Her theory is that ethics have traditionally been largely ignored on the grounds that (freelance) translators are mere mercenaries. As she said this, it struck me that another reason might be that we are seen merely as mouthpieces for things that other people have said or written.

She said that she sees the working profession itself as being ahead of academia in translation (unlike in other disciplines), because of the way that we have to deal with issues such as disability (sign language, audio descriptions), globalisation and “rampant capitalism”, increased professionalization and accountability, conflict and our role in the aftermath.

Hence translators are starting to refuse work on ethical or moral grounds. Mona quoted a survey where only 26% of respondents said they would take any work whatsoever with no qualms. Compare this with a 28 March 2013 survey on proz where over 50% said they had never declined work for ethical reasons, and then 30 March 2012 where 74% said they would avoid certain subjects: one can only assume the discrepancy is, all other things being equal, the difference between theory (the 2012 question) and practice (the 2013 question).

After a whizz through the sort of topics people reject (although with just the scantest mention that one’s stance might vary pending on who the work was for and why, which is a matter I have seen discussed in some depth on forums), she then came to the question of “what is ethics”?
- - - - - - -
Task instructions:
Answer these questions from the passage on translation ethics above, marking the answers (a), (b) and (c).
(a) According to Mona's theory, on what grounds have ethics traditionally been largely ignored?
(b) Which two examples are given for the issue of disability?
(c) In the survey Mona quoted, what percentage of respondents said they would take any work with no qualms?

Information provided:
- - - - - - -
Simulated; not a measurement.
{"formula": "La2AlCrS6", "space_group": "P2_1/c", "property": "effective masses", "method": {"name": "r²SCAN without spin–orbit coupling or phonons, as the bare bands' conductivity masses, averaged over each edge's carriers at 300 K", "program": "The DFT code and BoltzTraP2 26.3.1", "known_error": "We have no test on magnets, whose masses depend strongly on the functional."}, "notes": ["A carrier's mass is the harmonic mean over directions.", "The distance to the next band is the least at one k-point, among the states within 0.1 eV of the edge.", "A density-of-states mass is that of one band with both spins which would hold as many carriers.", "The moments are held in their order, which a real crystal may have lost at 300 K. Another order, even of nearly the same energy, can halve or double a heavy mass.", "The remaining notes are on the crystal's structure and ground state.", "r²SCAN can choose the wrong magnetic order, or give one to a crystal that really has none."], "caution": "The crystal's structure or ground state is in some doubt; see the notes after the results.", "values": {"electron_mass_mₑ": 1.1, "electron_masses_by_direction_mₑ": {"at 22° from [101]": 0.88, "along b": 0.92, "at 14° from [10−1]": 2.3}, "electron_density_of_states_mass_mₑ": 0.71, "effective_density_of_conduction_states_at_300_K_per_cm3": 1.5e+19, "conduction_bottom_at": "Γ", "distance_to_the_next_conduction_band_of_its_spin_eV": 0.45, "distance_to_the_conduction_bottom_of_the_other_spin_eV": 0.7, "hole_mass_mₑ": 1.8, "hole_masses_by_direction_mₑ": {"at 13° from the normal to the ab plane": 0.96, "along b": 2.9, "at 13° from a": 3.1}, "hole_density_of_states_mass_mₑ": 1.9, "effective_density_of_valence_states_at_300_K_per_cm3": 6.7e+19, "valence_top_at": "Γ", "distance_to_the_next_valence_band_of_its_spin_eV": 0.0, "distance_to_the_valence_top_of_the_other_spin_eV": 0.01}, "structure": {"cell": {"a": 6.442, "b": 6.902, "c": 11.28, "beta": 124.65}, "sites": [["La", "4e", 0.2783, 0.0907, 0.749], ["Al", "2a", 0, 0, 0], ["Cr", "2d", 0.5, 0, 0.5], ["S", "4e", 0.1532, 0.0107, 0.2489], ["S", "4e", 0.2369, 0.6937, 0.046], ["S", "4e", 0.3563, 0.1927, 0.046]], "relaxed_in": "r²SCAN", "starting_structure": "a calculated one from the Alexandria database"}, "ground_state": {"method": "r²SCAN", "program": "dft", "energy_above_hull_meV_per_atom": 51, "magnetic_order": "ferromagnetic"}, "notes_on_the_results": {"notes": ["The remaining notes are on the crystal's structure and ground state.", "Without a U, the gap in r²SCAN of a compound with moments on an open d shell can be several times too narrow."]}, "run_times": {"this_property": ["r²SCAN single point with band energies, 6 runs (20 atoms, 128 k-points, spin-polarised): from 29 s (bands at 45 k-points) to 99 s (bands at 320 k-points) on 16 vCPUs (AMD EPYC), summing to 6.5 min.", "BoltzTraP2, band interpolation and Boltzmann transport (20 atoms, 12 bands, 636 irreducible k-points): 30 s on 4 vCPUs (AMD EPYC).", "Together these used 1.8 vCPU-hours."]}}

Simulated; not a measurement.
{"formula": "Co2HfGe", "space_group": "Cmcm", "property": "magnetic ground state among collinear orders", "method": {"name": "r²SCAN", "program": "dft", "known_error": "On insulators without a U in our tests, it told rightly whether a magnet has a net moment or is an antiferromagnet in 124 of 135, missed measured ordered moments by 0.4 μB on average, and gave an order to 9 of 22 that really have none. Its competing phases and elements may have used any of our builds. Put on one zero, their energies agreed within 0.13 meV per atom in nine of ten, but about one magnetic run in fifty ended in another state."}, "notes": ["The moments are spins alone, and a site's is that within a sphere whose radius is about 0.4 of its atom's shortest bond.", "The values with spin–orbit coupling rest on a further run, with no atom moved and the spins started along c. All the others leave it out.", "r²SCAN puts the magnetic metals Cr, Fe and Co too low in energy beside many of their compounds, so one that has been made can seem unstable, most of all where that element is among its competing phases."], "caution": "Some of these results are doubtful; see the notes after them.", "values": {"magnetic_order": "antiferromagnetic", "kind_of_order_is_decided_in_this_method": true, "net_moment_μB_per_formula_unit": 0.0, "site_moments_μB": {"Co": [1.35, -1.35]}, "with_spin_orbit": {"sizes_of_spin_moments_μB": {"Co": 1.34}}, "without_it_on_the_same_k_points": {"sizes_of_spin_moments_μB": {"Co": 1.35}}, "list_of_orders": [{"order": "the ground state's order (spins opposed in all of the Co–Co pairs at 2.77 Å, all at 2.83 Å and all at 2.88 Å)", "energy_meV_per_magnetic_atom": -142}, {"order": "spins opposed in all of the Co–Co pairs at 2.77 Å, none at 2.83 Å and all at 2.88 Å", "energy_meV_per_magnetic_atom": -124}, {"order": "spins opposed in half of the Co–Co pairs at 2.77 Å, half at 2.83 Å and half at 2.88 Å", "energy_meV_per_magnetic_atom": -73}, {"order": "spins opposed in all of the Co–Co pairs at 2.77 Å, all at 2.83 Å and none at 2.88 Å", "energy_meV_per_magnetic_atom": -72}, {"order": "parallel spins (1.1 μB on Co)", "energy_meV_per_magnetic_atom": 0}]}, "structure": {"cell": {"a": 3.213, "b": 10.235, "c": 6.902}, "sites": [["Co", "8f", 0, 0.1339, 0.0469], ["Hf", "4c", 0, 0.4679, 0.25], ["Ge", "4c", 0, 0.7415, 0.25]], "relaxed_in": "r²SCAN", "starting_structure": "a calculated one from the Alexandria database"}, "ground_state": {"method": "r²SCAN", "program": "dft", "energy_above_hull_meV_per_atom": 49}, "notes_on_the_results": {"notes": ["By their coarse meshes of k-points, the list's energies can be several meV off.", "Another structure of this formula, one built by analogy with a form of Co₂TiGe, in space group Fm-3m, lies 9 meV per atom below the crystal.", "Spins are opposed in all of the Co–Co pairs at 2.81 Å and in all at 2.94 Å.", "This is the lowest state found from 15 collinear starts. The list's distances and energies, per Co, are from rougher runs with fewer k-points, on the structure relaxed from parallel spins. With the two compared states relaxed and with the full k-points, this state lies 152 meV per Co below parallel spins. The list leaves out further states, from −67 up.", "Calculated moments can open a gap as narrow as this crystal's in one that is really a metal, as r²SCAN's do in TaSe₂, though a real gap may also be wider."]}}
- - - - - - -
Exercise answer:
(a) On the grounds that (freelance) translators are mere mercenaries.
(b) Sign language and audio descriptions.
(c) 26%.